Reviewed by Rama Gaind.
Director: Nicolas Bedos, Rialto Distribution.
If you had the opportunity to experience the most poignant moment in your life again, wouldn’t you want to take it up? That’s the intricate idea in this smart French romance that sees Victor (Daniel Auteuil), who is disillusioned with life and marriage, getting a chance to go back in time.
Victor, a once-famous children’s book illustrator and graphic novelist, is disillusioned with his life and with his dormant t marriage to psychotherapist Marianne (Fanny Ardant). She is having an affair with François (Denis Podalydès), the newspaper editor who fired Victor from his job as a cartoonist.
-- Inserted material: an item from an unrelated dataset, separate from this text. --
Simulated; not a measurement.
{"formula": "Hf2Mn2Al", "space_group": "P4/mbm", "property": "magnetocrystalline anisotropy and orbital moments", "method": {"name": "r²SCAN with spin–orbit coupling, by second variation with a local stand-in for r²SCAN's exchange–correlation kernel in the spins' response", "program": "dft", "known_error": "On 20 ferromagnetic metals in our tests, given their measured structures and orders, it had the measured easy direction for 15 and the anisotropy constant within a factor of two for 10, but another order can reverse its sign."}, "notes": ["Orbital moments are means over a site's atoms, within atomic spheres, in second variation, and positive where parallel to the atom's spin.", "The anisotropy field is 2K/M, the magnetic hardness is √(K/μ₀M²), and the bound on the energy product is for a coercivity as large as that field.", "With so heavy an element, second variation can be a third off a self-consistent result.", "The finest k-mesh has 6,750 points, with 103 empty bands and a smearing of 0.1 eV.", "The anisotropy is for 0 K, and includes the dipolar energy. We haven't tested the orbital moments against measurements.", "The remaining notes are on the crystal's structure and ground state.", "r²SCAN can give a metal moments that are too large, or that the real one lacks, and can choose the wrong order.", "r²SCAN's large moments on Mn made several metals' volumes over 5% too large in our tests."], "caution": "Some of these results are doubtful; see the notes after them.", "values": {"anisotropy_constant_MJ_per_m3": 1.5, "anisotropy_energy_meV_per_magnetic_atom": 0.41, "easy_axis": "c", "direction_is_clear_of_the_k_point_error": true, "anisotropy_field_T": 5.4, "magnetic_hardness_parameter": 1.95, "bound_on_the_energy_product_kJ_per_m3": 98, "spin_magnetisation_T": 0.7, "orbital_moments_μB": {"spins along c": {"Hf": -0.02, "Mn": -0.01}, "spins along a": {"Hf": -0.019, "Mn": -0.012}}}, "structure": {"cell": {"a": 6.903, "c": 3.653}, "sites": [["Hf", "4g", 0.1691, 0.6691, 0], ["Mn", "4h", 0.3696, 0.8696, 0.5], ["Al", "2b", 0, 0, 0.5]], "relaxed_in": "r²SCAN", "starting_structure": "a guess, made by putting other elements into a known structure and scaling its cell"}, "ground_state": {"method": "r²SCAN", "program": "dft", "energy_above_hull_meV_per_atom": 129, "magnetic_order": "ferromagnetic"}, "notes_on_the_results": {"notes": ["Spin–orbit coupling is added to the collinear state by second variation. In r²SCAN the spin moments within atomic spheres are Hf −0.25, Mn 3.08 μB.", "The easy axis is c. Spins at right angles to it, along a, cost 0.41 meV per magnetic atom more, so K = 1.50 MJ/m³, to within about 0.35 from the k-points and their smearing.", "In meV per magnetic atom, the energy along a less that along c is made of +0.43 from spin–orbit coupling in second variation and −0.02 from the dipolar fields of every atom's moment (without a sample's shape). Half the change in each element's spin–orbit energy is Hf +0.18, Mn +0.10, Al −0.01. That splits what two elements cause together equally between them, and would add up to the first part if second order were exact. Here the shares add up to +0.28, which is far from it, so they are at best a rough guide to which element causes the anisotropy."]}, "run_times": {"this_property": ["r²SCAN single point with force-theorem magnetic anisotropy (10 atoms, 250 k-points, spin-polarised): 2.0 min on 4 vCPUs (Intel Xeon).", "r²SCAN single point with force-theorem magnetic anisotropy, 2 runs (10 atoms, 250 k-points, spin-polarised): 2.5 min (2,000-point k-mesh for the non-self-consistent bands) and 2.8 min (6,750-point k-mesh for the non-self-consistent bands) on 16 vCPUs.", "pymatgen, Ewald sums of magnetic dipoles: 1 s on 4 vCPUs (AMD EPYC).", "Together these used 93 vCPU-minutes."]}}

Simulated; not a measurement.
{"formula": "IrTa(PO4)3", "space_group": "P1", "property": "dielectric response", "method": {"name": "r²SCAN finite displacements for the vibrations and the Born charges, by forces and Berry phases, and HSE06 perturbation theory for the electronic permittivity, at 0 K, in its magnetic order", "program": "dft", "known_error": "In our tests of this method on magnetic insulators in which HSE06 gave a value, most of them with a U, the electronic permittivity was typically 5% from the measured one (12 crystals, whose mean errors reached 10%), and the static one typically 7% (15, many measured at room temperature, whose mean errors reached 21%), but no tested crystal had a moment on a 4d or 5d metal."}, "notes": ["Perturbation theory here doesn't take r²SCAN with spin, so the electronic permittivity is HSE06's, on the same structure.", "The indices and the reflectance, at normal incidence, hold well below the gap and above the vibrations, and the polarisability is by Clausius and Mossotti's relation. A single permittivity is a mean over directions, and the single index and the reflectance follow from the mean electronic permittivity. The principal indices are listed lowest first, and the birefringence is their spread.", "Tensors have x along a and y in the plane of a and b, and a Born tensor is that of the atom at its site's listed position, with a row for each direction of the field. An element's sites are numbered in the structure's order.", "The listed frequencies are harmonic, at Γ and transverse, with each degenerate set given once. Stability away from Γ wasn't calculated.", "The static permittivity is for a cell that keeps its shape, so it leaves out any part from a piezoelectric strain.", "The values leave out spin–orbit coupling.", "The remaining notes are on the crystal's structure and ground state.", "The magnetic orders were compared without spin–orbit coupling, which is strong on Ir, and can change which is lowest.", "r²SCAN can choose the wrong magnetic order, or give one to a crystal that really has none."], "caution": "Some of these results are doubtful; see the notes after them.", "values": {"static_permittivity": 9.8, "electronic_permittivity": 3.39, "ionic_permittivity": 6.41, "refractive_index": 1.84, "principal_refractive_indices": [1.818, 1.836, 1.865], "birefringence": 0.047, "reflectance_below_the_gap": 0.087, "electronic_polarisability_Å3_per_formula_unit": 24.1, "static_permittivity_tensor": [[11.3, 0.57, 0.04], [0.57, 9.21, -0.17], [0.04, -0.17, 8.85]], "electronic_permittivity_tensor": [[3.45, 0.04, 0.05], [0.04, 3.38, 0], [0.05, 0, 3.32]], "born_charges_e": [{"site": "Ir1", "mean": 4.42, "tensor": [[4.54, 0.08, 0.32], [0.18, 4.49, 0.19], [-0.42, -0.13, 4.22]]}, {"site": "Ir2", "mean": 4.24, "tensor": [[4.61, 0.88, 0.44], [-0.27, 3.79, -0.73], [0.35, -0.58, 4.31]]}, {"site": "Ta1", "mean": 6.95, "tensor": [[6.97, 0.42, -0.14], [-0.38, 6.92, 0.26], [0.12, -0.07, 6.97]]}, {"site": "Ta2", "mean": 7.01, "tensor": [[7.18, 1.17, 0.11], [-1.14, 7.17, -0.21], [0, 0.18, 6.68]]}, {"site": "P1", "mean": 4.77, "tensor": [[4.93, -0.29, -0.34], [1.46, 4.83, 0.05], [-0.52, 0.93, 4.54]]}, {"site": "P2", "mean": 4.95, "tensor": [[5.22, -1.05, 0.84], [0.65, 4.85, -0.47], [-0.67, -1.41, 4.77]]}, {"site": "P3", "mean": 4.7, "tensor": [[5.01, -0.83, 0.42], [0.25, 4.48, -0.36], [-0.73, -1.19, 4.6]]}, {"site": "P4", "mean": 4.98, "tensor": [[5.47, -0.66, -0.83], [1.39, 4.91, -0.57], [-1.26, 1.44, 4.55]]}, {"site": "P5", "mean": 4.95, "tensor": [[5.18, -1.19, 0.18], [0.32, 5.04, 0.61], [1.61, -0.12, 4.64]]}, {"site": "P6", "mean": 4.67, "tensor": [[4.66, -0.87, 0.37], [1.06, 4.97, 0.31], [1.9, 0.09, 4.38]]}, {"site": "O1", "mean": -2.38, "tensor": [[-4.14, 0.28, -1.3], [0.2, -1.15, 0.04], [-1.95, 0.04, -1.83]]}, {"site": "O2", "mean": -1.86, "tensor": [[-1.59, -0.62, -0.76], [-0.98, -1.96, -1.03], [-0.79, -1.14, -2.04]]}, {"site": "O3", "mean": -2.26, "tensor": [[-1.44, -0.59, 0.75], [-0.82, -2.41, 1.35], [0.83, 1.31, -2.92]]}, {"site": "O4", "mean": -2.09, "tensor": [[-2.06, 2.1, -1.1], [0.9, -2.8, 0.74], [-0.63, 1.45, -1.42]]}, {"site": "O5", "mean": -1.75, "tensor": [[-2.22, 0.41, 0.96], [0.12, -0.97, -0.11], [1.46, -0.17, -2.05]]}, {"site": "O6", "mean": -2.43, "tensor": [[-2.36, -1.63, 0.72], [-1.41, -3.18, 1.06], [0.81, 1.44, -1.75]]}, {"site": "O7", "mean": -1.79, "tensor": [[-1.05, 0.86, 0.45], [0.55, -2.94, -0.75], [0.57, -1.25, -1.36]]}, {"site": "O8", "mean": -2.01, "tensor": [[-2.59, -0.08, -2.11], [-0.14, -0.86, 0.17], [-1.17, 0.12, -2.6]]}, {"site": "O9", "mean": -2.23, "tensor": [[-2.82, -0.01, -1.69], [-0.19, -1.1, -0.14], [-1.42, 0.09, -2.78]]}, {"site": "O10", "mean": -1.92, "tensor": [[-2.06, -1.22, 0.35], [-1.14, -2.13, 0.86], [0.93, 1.49, -1.58]]}, {"site": "O11", "mean": -2.45, "tensor": [[-1.72, 1.07, 0.59], [1.19, -3.82, -1.15], [0.93, -1.52, -1.8]]}, {"site": "O12", "mean": -2.28, "tensor": [[-2.93, 0.11, 1.57], [0.02, -1.26, 0.05], [1.56, 0.07, -2.64]]}, {"site": "O13", "mean": -2.41, "tensor": [[-2.39, 1.59, -0.87], [1.58, -3.05, 1.08], [-0.98, 1.45, -1.79]]}, {"site": "O14", "mean": -2.13, "tensor": [[-1.66, -0.82, 1.09], [-1.01, -2.25, 1.95], [0.78, 0.86, -2.47]]}, {"site": "O15", "mean": -2.28, "tensor": [[-1.72, -0.69, -0.69], [-0.84, -2.48, -1.37], [-0.63, -1.4, -2.63]]}, {"site": "O16", "mean": -2.17, "tensor": [[-3.89, 0.62, -1.01], [0.52, -1.09, 0.17], [-2.01, 0.36, -1.52]]}, {"site": "O17", "mean": -1.72, "tensor": [[-1.09, 0.54, 0.67], [0.61, -1.78, -1.33], [0.38, -0.88, -2.29]]}, {"site": "O18", "mean": -2.17, "tensor": [[-4.15, -0.03, 1.17], [-1.13, -0.95, 0.51], [1.76, -0.13, -1.4]]}, {"site": "O19", "mean": -2.48, "tensor": [[-1.74, -1.22, -0.66], [-1.04, -3.83, -1.25], [-0.87, -1.7, -1.87]]}, {"site": "O20", "mean": -1.81, "tensor": [[-1.02, 0.81, -0.88], [0.15, -1.99, 1.07], [-0.52, 1.41, -2.44]]}, {"site": "O21", "mean": -2.05, "tensor": [[-1.39, -0.57, -0.13], [-1.42, -3.12, -1.36], [-0.82, -1.08, -1.63]]}, {"site": "O22", "mean": -2.29, "tensor": [[-1.67, 0.86, -0.99], [0.72, -2.75, 1.66], [-0.83, 1.1, -2.44]]}, {"site": "O23", "mean": -2.45, "tensor": [[-4.34, -0.48, 1.37], [-0.7, -1.25, 0.26], [1.66, 0.14, -1.75]]}, {"site": "O24", "mean": -2.25, "tensor": [[-1.74, 1.04, 1.14], [0.76, -2.36, -1.56], [0.55, -1.2, -2.66]]}], "infrared_active_frequencies_cm-1": [48, 78, 103, 108, 113, 123, 125, 128, 132, 135, 138, 143, 147, 155, 167, 171, 172, 181, 187, 190, 201, 216, 220, 229, 237, 239, 245, 249, 258, 259, 263, 275, 282, 301, 307, 309, 311, 319, 322, 335, 339, 344, 351, 354, 374, 384, 396, 401, 406, 425, 428, 431, 442, 459, 462, 465, 467, 535, 535, 549, 551, 557, 563, 571, 574, 592, 592, 594, 600, 623, 631, 633, 657, 658, 666, 921, 936, 939, 943, 948, 962, 978, 990, 994, 1004, 1019, 1023, 1026, 1038, 1042, 1065, 1070, 1089, 1094, 1117, 1124, 1174, 1209, 1223], "permittivity_that_each_adds": [0.45, 0.04, 0.03, 0.03, 0.03, 0.12, 0.2, 0.08, 0.07, 0.01, 0.01, 0.03, 0.01, 0.01, 0.01, 0.08, 0.18, 0.04, 0.22, 0.04, 0.1, 0.01, 0.18, 0.13, 0.08, 0.04, 0.19, 0.02, 0.08, 0.06, 0.04, 0.33, 0.19, 0.13, 0.04, 0.02, 0.28, 0.1, 0.1, 0.13, 0.22, 0.24, 0.02, 0.03, 0.05, 0.06, 0.06, 0.01, 0.01, 0.01, 0.0, 0.0, 0.01, 0.0, 0.01, 0.03, 0.02, 0.02, 0.02, 0.02, 0.02, 0.01, 0.0, 0.03, 0.01, 0.0, 0.0, 0.0, 0.0, 0.01, 0.02, 0.03, 0.01, 0.01, 0.0, 0.17, 0.06, 0.1, 0.28, 0.19, 0.07, 0.0, 0.04, 0.03, 0.1, 0.01, 0.03, 0.11, 0.03, 0.1, 0.01, 0.01, 0.01, 0.02, 0.01, 0.05, 0.0, 0.0, 0.01], "other_optical_frequencies_cm-1": [], "highest_polar_longitudinal_frequency_cm-1": 1247}, "structure": {"cell": {"a": 8.419, "b": 8.425, "c": 8.858, "alpha": 61.61, "beta": 61.73, "gamma": 60.17}, "sites": [["Ir", "1a", 0, 0, 0], ["Ir", "1a", 0.496, 0.4962, 0.5128], ["Ta", "1a", 0.2155, 0.2123, 0.3587], ["Ta", "1a", 0.7098, 0.7076, 0.8758], ["P", "1a", 0.1148, 0.8123, 0.6957], ["P", "1a", 0.3146, 0.6114, 0.1933], ["P", "1a", 0.3784, 0.1136, 0.6955], ["P", "1a", 0.6116, 0.8832, 0.1934], ["P", "1a", 0.8145, 0.3767, 0.6947], ["P", "1a", 0.885, 0.3138, 0.1916], ["O", "1a", 0.0863, 0.2434, 0.2083], ["O", "1a", 0.1386, 0.8337, 0.8458], ["O", "1a", 0.155, 0.9752, 0.5192], ["O", "1a", 0.17, 0.8149, 0.1572], ["O", "1a", 0.1846, 0.1389, 0.8445], ["O", "1a", 0.2465, 0.4615, 0.212], ["O", "1a", 0.2479, 0.6146, 0.6799], ["O", "1a", 0.337, 0.5561, 0.3752], ["O", "1a", 0.3541, 0.1523, 0.5185], ["O", "1a", 0.4574, 0.2517, 0.6752], ["O", "1a", 0.4646, 0.0841, 0.2086], ["O", "1a", 0.5078, 0.5925, 0.0406], ["O", "1a", 0.5293, 0.9082, 0.7413], ["O", "1a", 0.5465, 0.7397, 0.3736], ["O", "1a", 0.5964, 0.8617, 0.0383], ["O", "1a", 0.616, 0.4565, 0.6755], ["O", "1a", 0.739, 0.3387, 0.3697], ["O", "1a", 0.8163, 0.8578, 0.1611], ["O", "1a", 0.8218, 0.5305, 0.7383], ["O", "1a", 0.8282, 0.1852, 0.8471], ["O", "1a", 0.8618, 0.1698, 0.1525], ["O", "1a", 0.8666, 0.5053, 0.0353], ["O", "1a", 0.9076, 0.8252, 0.7396], ["O", "1a", 0.9777, 0.3502, 0.5193]], "relaxed_in": "r²SCAN", "starting_structure": "a guess, made by putting other elements into another crystal's structure, and relaxing or resizing it with learned potentials"}, "ground_state": {"method": "r²SCAN", "program": "dft", "energy_above_hull_meV_per_atom": 6, "magnetic_order": "ferromagnetic", "kind_of_order_is_decided_in_this_method": false}, "notes_on_the_results": {"notes": ["Of the 6.41 that the ions add to the mean permittivity, 0.45 comes from the vibration at 48 cm⁻¹ (kinetic energy 75% O and 12% Ir). The polar vibrations' mean frequency, weighted by what each adds and taken over inverse squares, is 147 cm⁻¹.", "The lowest optical vibration's kinetic energy is 75% O and 12% Ir, and the highest one's 71% O and 29% P.", "Where the gap without exact exchange is narrow or closed, as it is here, HSE06's electronic permittivity can be far off.", "Whether it has a gap depends on its magnetic state, since it is a metal in at least one other that was tried.", "For comparison, the crystal was relaxed again and calculated wholly in PBEsol, with a U of 2.5 eV on Ir. Its volume there is 0.8% larger. Its gap on the k-mesh is then 0.67 eV. That gives a mean electronic permittivity of 4.19 and a static one of 10.8, with the lowest vibration at 46 cm⁻¹. That relaxation, and any run in PBEsol with phonons or Berry phases, count in this record's times, but not in its values.", "The remaining notes are on the crystal's structure and ground state.", "The crystal's structure is within 0.1 Å of space group R3.", "The crystal's relaxation began in space group R3c with 34 atoms in the primitive cell, and didn't keep that symmetry.", "The magnetic order is undecided, since the lowest states are too close to rank with confidence.", "The gap depends on the order: in r²SCAN and on the same k-points, another state, with opposed spins and no net moment, has a gap that is 0.08 eV wider.", "Without a U, the gap in r²SCAN of a compound with moments on an open d shell can be several times too narrow."]}, "run_times": {"this_property": ["r²SCAN finite-difference Γ-point phonons with their ground state (34 atoms, 108 k-points, spin-polarised): 4.1 h on 16 vCPUs (AMD EPYC).", "r²SCAN single point with Berry-phase polarisation, 205 runs (34 atoms, 5×5×5 k-mesh, spin-polarised): 56 s to 4.7 min each on 16 vCPUs, summing to 6.7 h.", "HSE06 single point (34 atoms, 3×3×3 k-mesh, spin-polarised): 5.0 min on 16 vCPUs (Intel Xeon).", "HSE06 DFPT permittivity and Born charges with their ground state (34 atoms, 3×3×3 k-mesh, further k-points of its own for the field's response, spin-polarised): 32 min on 32 vCPUs (AMD EPYC).", "PBEsol+U single point, 5 runs (spin-polarised): from 32 s (68 atoms, 12 k-points) to 4.9 min (68 atoms, 96 k-points) on 16 vCPUs, summing to 10 min.", "PBEsol+U search for the lowest filling of the orbitals (68 atoms, 4 k-points, spin-polarised, light settings): 6.2 min on 16 vCPUs (AMD EPYC).", "PBEsol+U relaxation (68 atoms, 24 k-points, spin-polarised, 7 steps): 3.9 min on 16 vCPUs (Intel Xeon).", "PBEsol+U single point with band energies, 2 runs (34 atoms, 108 k-points, spin-polarised): 3.5 min (bands at 45 k-points) and 3.5 min (bands at 198 k-points) on 16 vCPUs.", "PBEsol+U DFPT Γ-point phonons, permittivity and Born charges with their ground state (34 atoms, 108 k-points, further k-points of its own for the field's response, spin-polarised): 50 min on 16 vCPUs (AMD EPYC).", "Together these used 212 vCPU-hours."]}}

Feeling depressed, Victor has fallen on hard times, but a possible saviour arrives in the name of Antoine (Guillaume Canet), who makes a good living devising immersive theatrical experiences.
Antoine has created a service to have a group of actors re-enact any given period within a carefully selected décor, similar to a film set. Victor chooses to travel back in time to relive a specific moment in his life, when he was in his 20s: the first time he met the love of his life in a café in Lyons, on May 16, 1974.
Playing the part of Victor’s great love Margot is Doria Tillier. Victor chooses reality over fantasy, a moment from his own life, remembering what occurred. The interactive experience in La Belle Époque enables Victor to relive his memories.
He escapes the present, hankering to go back to when he was 25. This is where Bedos’ film is forceful and most moving, because it traverses the unfathomable passage of time.
The movie plunges its audience into nostalgia of an imagined 1970s.
Winner of 3 César Awards, La Belle Époque will open in cinemas nationally on
13 August, with Victoria to follow late post-lockdown.